→ **Your assignment**:
Only one stretch of the data below is needed. Output the lines from the one with "V/N: 24.7 Å³/atom" up to and including the one with "uniaxial stress, positive", exactly as they stand.

→ **Saved entries**:
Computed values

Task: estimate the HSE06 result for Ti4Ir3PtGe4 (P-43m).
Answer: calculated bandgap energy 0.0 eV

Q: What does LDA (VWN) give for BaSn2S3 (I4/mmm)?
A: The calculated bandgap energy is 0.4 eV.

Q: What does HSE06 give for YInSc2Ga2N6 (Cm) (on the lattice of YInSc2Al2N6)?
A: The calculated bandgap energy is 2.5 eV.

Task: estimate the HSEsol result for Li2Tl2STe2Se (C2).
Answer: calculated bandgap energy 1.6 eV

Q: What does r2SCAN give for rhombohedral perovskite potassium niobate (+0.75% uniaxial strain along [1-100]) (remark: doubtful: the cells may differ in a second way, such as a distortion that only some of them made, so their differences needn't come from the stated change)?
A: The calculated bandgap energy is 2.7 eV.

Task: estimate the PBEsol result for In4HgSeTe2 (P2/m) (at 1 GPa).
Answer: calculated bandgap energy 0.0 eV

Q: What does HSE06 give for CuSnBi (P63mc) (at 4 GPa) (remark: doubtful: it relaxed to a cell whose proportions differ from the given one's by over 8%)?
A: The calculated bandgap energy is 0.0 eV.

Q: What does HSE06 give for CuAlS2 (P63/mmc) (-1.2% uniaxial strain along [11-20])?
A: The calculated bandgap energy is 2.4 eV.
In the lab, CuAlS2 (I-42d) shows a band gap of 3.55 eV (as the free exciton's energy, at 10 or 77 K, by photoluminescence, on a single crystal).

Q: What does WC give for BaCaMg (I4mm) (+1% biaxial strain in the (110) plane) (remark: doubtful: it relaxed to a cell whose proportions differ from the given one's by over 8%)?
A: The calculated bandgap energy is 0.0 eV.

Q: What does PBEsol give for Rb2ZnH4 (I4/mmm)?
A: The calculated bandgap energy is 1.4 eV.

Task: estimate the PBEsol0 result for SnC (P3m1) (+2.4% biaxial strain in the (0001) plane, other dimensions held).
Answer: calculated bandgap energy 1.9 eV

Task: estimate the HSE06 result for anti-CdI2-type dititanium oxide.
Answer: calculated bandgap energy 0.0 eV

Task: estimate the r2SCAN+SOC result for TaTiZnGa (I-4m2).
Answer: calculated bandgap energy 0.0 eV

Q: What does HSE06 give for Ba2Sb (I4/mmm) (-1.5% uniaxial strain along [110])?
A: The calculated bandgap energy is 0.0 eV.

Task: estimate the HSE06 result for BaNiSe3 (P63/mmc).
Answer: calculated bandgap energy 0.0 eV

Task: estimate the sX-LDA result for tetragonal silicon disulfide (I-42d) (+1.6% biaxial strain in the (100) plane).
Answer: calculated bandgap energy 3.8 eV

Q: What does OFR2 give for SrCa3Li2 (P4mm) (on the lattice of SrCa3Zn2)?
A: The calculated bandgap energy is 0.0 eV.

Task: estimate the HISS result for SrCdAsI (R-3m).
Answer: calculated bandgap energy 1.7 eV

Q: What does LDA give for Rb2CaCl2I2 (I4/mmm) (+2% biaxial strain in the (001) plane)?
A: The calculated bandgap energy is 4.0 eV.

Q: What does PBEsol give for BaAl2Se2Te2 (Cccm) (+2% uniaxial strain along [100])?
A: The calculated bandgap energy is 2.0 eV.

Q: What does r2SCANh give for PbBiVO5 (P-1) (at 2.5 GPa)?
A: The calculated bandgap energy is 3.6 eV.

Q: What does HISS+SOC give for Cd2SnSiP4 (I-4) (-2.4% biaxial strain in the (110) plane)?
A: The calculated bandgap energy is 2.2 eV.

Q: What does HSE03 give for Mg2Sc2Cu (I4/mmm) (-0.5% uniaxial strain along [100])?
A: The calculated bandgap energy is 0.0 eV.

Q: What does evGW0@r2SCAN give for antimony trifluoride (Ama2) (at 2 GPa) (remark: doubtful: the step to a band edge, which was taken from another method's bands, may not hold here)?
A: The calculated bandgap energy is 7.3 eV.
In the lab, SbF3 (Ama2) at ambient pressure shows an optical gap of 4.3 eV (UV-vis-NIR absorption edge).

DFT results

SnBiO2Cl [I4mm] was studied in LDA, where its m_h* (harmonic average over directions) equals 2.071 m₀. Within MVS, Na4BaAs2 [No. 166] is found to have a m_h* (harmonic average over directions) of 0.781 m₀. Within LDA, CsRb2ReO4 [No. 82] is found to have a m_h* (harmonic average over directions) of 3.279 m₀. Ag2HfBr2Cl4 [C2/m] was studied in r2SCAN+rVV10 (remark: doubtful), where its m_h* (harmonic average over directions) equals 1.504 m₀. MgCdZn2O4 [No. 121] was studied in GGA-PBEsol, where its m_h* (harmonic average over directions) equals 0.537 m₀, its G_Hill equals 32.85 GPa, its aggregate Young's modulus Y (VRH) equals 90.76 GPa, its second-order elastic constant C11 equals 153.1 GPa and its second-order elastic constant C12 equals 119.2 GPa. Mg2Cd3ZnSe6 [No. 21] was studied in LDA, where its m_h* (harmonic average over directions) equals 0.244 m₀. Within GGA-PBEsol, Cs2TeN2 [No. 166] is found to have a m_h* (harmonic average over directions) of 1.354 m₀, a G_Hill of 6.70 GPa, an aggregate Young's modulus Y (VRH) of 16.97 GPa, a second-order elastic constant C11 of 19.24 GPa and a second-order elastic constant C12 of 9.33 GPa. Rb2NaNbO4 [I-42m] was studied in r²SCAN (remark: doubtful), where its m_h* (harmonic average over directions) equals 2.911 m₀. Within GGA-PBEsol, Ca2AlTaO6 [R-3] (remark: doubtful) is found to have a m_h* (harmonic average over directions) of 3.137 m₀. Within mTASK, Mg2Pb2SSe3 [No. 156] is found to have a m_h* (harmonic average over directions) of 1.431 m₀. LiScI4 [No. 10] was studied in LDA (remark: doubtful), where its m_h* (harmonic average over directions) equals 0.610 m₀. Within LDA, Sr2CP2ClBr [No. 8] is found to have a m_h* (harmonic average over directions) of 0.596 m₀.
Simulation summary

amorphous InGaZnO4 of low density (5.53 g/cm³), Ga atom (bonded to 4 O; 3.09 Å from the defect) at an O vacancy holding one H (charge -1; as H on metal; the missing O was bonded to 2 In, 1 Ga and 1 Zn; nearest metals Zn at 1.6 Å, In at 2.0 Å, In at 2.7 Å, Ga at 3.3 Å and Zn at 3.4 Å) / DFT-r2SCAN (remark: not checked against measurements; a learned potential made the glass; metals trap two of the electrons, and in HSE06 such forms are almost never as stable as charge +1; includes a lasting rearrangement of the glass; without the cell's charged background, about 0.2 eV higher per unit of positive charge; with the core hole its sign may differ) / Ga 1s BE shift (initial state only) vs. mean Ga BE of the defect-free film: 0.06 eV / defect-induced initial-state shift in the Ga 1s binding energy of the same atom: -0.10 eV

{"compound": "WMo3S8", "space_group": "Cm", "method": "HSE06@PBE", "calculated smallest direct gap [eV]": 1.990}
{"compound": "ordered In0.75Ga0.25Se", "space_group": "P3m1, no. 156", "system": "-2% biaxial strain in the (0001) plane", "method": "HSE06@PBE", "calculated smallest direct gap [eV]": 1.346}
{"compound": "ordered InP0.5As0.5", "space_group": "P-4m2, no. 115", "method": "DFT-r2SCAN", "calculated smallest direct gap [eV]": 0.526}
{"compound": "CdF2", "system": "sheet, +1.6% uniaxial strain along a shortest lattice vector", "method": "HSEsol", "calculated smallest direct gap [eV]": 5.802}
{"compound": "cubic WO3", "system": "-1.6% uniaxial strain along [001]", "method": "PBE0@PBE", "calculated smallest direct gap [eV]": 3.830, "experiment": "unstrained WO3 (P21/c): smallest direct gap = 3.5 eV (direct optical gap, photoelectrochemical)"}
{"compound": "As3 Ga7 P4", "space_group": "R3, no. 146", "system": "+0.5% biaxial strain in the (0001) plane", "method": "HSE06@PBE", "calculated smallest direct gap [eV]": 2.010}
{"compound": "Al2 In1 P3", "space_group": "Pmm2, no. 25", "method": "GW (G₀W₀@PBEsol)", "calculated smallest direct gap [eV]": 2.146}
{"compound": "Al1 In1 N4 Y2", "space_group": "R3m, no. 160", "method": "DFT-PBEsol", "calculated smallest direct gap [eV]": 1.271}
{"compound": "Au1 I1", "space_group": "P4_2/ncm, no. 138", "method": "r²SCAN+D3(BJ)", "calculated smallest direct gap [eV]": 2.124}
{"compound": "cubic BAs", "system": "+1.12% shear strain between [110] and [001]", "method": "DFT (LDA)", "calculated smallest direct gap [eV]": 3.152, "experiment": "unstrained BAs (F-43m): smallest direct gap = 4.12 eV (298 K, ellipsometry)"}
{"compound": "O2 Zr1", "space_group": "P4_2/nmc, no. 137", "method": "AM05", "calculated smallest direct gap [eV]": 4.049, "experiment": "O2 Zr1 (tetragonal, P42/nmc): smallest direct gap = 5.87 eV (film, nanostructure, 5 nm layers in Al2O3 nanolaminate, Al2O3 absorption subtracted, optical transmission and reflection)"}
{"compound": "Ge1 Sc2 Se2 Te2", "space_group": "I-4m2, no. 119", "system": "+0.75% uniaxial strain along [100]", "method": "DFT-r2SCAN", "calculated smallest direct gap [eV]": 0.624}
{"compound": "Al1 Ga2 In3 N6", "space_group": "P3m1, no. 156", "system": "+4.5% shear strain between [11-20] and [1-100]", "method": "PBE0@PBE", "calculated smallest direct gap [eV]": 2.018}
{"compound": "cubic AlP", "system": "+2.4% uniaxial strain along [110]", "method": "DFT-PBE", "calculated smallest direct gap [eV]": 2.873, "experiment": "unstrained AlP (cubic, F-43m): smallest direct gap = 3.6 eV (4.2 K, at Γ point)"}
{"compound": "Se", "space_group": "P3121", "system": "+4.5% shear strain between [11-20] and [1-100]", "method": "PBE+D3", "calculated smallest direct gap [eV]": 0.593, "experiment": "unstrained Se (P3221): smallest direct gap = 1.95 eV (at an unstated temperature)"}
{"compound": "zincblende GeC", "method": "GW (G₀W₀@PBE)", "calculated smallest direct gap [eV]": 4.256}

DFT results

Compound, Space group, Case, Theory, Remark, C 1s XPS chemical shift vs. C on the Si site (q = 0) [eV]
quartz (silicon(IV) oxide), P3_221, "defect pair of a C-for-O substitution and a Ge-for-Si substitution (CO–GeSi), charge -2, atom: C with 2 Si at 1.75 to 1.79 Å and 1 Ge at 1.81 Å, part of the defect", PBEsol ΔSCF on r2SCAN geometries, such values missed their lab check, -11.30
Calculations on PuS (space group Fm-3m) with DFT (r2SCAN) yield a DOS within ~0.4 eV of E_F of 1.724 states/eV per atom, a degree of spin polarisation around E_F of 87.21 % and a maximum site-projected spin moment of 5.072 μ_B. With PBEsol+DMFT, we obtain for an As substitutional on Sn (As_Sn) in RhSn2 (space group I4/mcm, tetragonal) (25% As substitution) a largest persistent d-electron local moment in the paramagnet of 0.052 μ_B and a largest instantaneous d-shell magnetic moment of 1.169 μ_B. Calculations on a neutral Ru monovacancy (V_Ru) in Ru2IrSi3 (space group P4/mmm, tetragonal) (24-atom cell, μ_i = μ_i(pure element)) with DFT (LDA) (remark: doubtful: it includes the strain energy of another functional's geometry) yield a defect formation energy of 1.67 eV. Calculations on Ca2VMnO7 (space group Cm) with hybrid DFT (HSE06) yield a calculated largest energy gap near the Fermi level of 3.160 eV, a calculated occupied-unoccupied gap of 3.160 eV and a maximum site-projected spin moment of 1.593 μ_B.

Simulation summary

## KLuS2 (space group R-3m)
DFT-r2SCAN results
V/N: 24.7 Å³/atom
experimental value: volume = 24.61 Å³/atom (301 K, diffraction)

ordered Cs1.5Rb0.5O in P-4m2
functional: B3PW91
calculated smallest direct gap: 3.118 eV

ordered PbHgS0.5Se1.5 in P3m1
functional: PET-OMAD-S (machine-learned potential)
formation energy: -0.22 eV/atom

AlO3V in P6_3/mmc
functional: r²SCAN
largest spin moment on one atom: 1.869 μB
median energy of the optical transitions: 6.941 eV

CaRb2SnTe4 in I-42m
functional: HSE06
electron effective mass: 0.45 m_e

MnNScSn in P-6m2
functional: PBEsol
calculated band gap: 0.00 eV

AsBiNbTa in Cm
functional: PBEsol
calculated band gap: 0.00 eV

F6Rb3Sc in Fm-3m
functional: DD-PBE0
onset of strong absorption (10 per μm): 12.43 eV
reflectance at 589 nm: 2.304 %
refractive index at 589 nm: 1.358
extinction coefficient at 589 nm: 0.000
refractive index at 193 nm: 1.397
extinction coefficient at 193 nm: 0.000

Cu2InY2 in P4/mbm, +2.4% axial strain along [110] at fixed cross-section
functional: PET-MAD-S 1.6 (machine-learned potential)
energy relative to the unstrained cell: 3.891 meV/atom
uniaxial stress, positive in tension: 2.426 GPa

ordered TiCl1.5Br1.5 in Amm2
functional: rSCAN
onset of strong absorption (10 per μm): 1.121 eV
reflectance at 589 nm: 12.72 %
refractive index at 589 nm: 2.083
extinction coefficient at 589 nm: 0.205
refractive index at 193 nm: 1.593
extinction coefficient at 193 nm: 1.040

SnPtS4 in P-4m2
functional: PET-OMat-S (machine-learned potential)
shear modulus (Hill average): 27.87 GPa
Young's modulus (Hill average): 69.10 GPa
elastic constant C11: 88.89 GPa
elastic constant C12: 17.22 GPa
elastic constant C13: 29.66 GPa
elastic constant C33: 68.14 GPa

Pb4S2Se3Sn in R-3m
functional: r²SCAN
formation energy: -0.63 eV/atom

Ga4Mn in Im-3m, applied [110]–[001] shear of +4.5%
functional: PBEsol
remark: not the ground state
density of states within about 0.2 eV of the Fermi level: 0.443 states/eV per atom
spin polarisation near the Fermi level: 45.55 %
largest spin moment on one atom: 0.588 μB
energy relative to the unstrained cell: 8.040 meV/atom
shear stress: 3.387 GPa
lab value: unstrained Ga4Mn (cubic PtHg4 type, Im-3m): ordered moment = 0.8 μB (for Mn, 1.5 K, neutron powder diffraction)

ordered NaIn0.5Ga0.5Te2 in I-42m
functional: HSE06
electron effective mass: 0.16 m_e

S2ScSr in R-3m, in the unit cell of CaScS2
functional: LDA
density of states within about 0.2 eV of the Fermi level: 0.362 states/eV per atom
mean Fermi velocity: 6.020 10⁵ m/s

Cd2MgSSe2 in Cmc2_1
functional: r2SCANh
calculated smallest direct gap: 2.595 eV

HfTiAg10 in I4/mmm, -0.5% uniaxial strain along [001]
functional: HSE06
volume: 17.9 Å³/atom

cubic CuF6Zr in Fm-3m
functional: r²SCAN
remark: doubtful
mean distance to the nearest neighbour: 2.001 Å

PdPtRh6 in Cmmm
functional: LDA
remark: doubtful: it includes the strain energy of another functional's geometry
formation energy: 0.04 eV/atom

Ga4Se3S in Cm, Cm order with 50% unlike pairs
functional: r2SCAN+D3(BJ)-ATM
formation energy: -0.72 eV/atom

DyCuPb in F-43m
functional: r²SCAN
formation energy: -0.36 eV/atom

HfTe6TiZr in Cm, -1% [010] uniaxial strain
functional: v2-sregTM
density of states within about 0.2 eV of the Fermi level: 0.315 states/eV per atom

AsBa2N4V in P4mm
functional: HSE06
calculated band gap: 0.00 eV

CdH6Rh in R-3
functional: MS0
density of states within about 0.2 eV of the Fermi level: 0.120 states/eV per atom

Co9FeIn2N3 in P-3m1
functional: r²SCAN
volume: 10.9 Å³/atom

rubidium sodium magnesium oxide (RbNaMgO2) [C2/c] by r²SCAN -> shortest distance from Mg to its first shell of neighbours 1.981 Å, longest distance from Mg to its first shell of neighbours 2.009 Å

→ **Result**:
V/N: 24.7 Å³/atom
experimental value: volume = 24.61 Å³/atom (301 K, diffraction)

ordered Cs1.5Rb0.5O in P-4m2
functional: B3PW91
calculated smallest direct gap: 3.118 eV

ordered PbHgS0.5Se1.5 in P3m1
functional: PET-OMAD-S (machine-learned potential)
formation energy: -0.22 eV/atom

AlO3V in P6_3/mmc
functional: r²SCAN
largest spin moment on one atom: 1.869 μB
median energy of the optical transitions: 6.941 eV

CaRb2SnTe4 in I-42m
functional: HSE06
electron effective mass: 0.45 m_e

MnNScSn in P-6m2
functional: PBEsol
calculated band gap: 0.00 eV

AsBiNbTa in Cm
functional: PBEsol
calculated band gap: 0.00 eV

F6Rb3Sc in Fm-3m
functional: DD-PBE0
onset of strong absorption (10 per μm): 12.43 eV
reflectance at 589 nm: 2.304 %
refractive index at 589 nm: 1.358
extinction coefficient at 589 nm: 0.000
refractive index at 193 nm: 1.397
extinction coefficient at 193 nm: 0.000

Cu2InY2 in P4/mbm, +2.4% axial strain along [110] at fixed cross-section
functional: PET-MAD-S 1.6 (machine-learned potential)
energy relative to the unstrained cell: 3.891 meV/atom
uniaxial stress, positive in tension: 2.426 GPa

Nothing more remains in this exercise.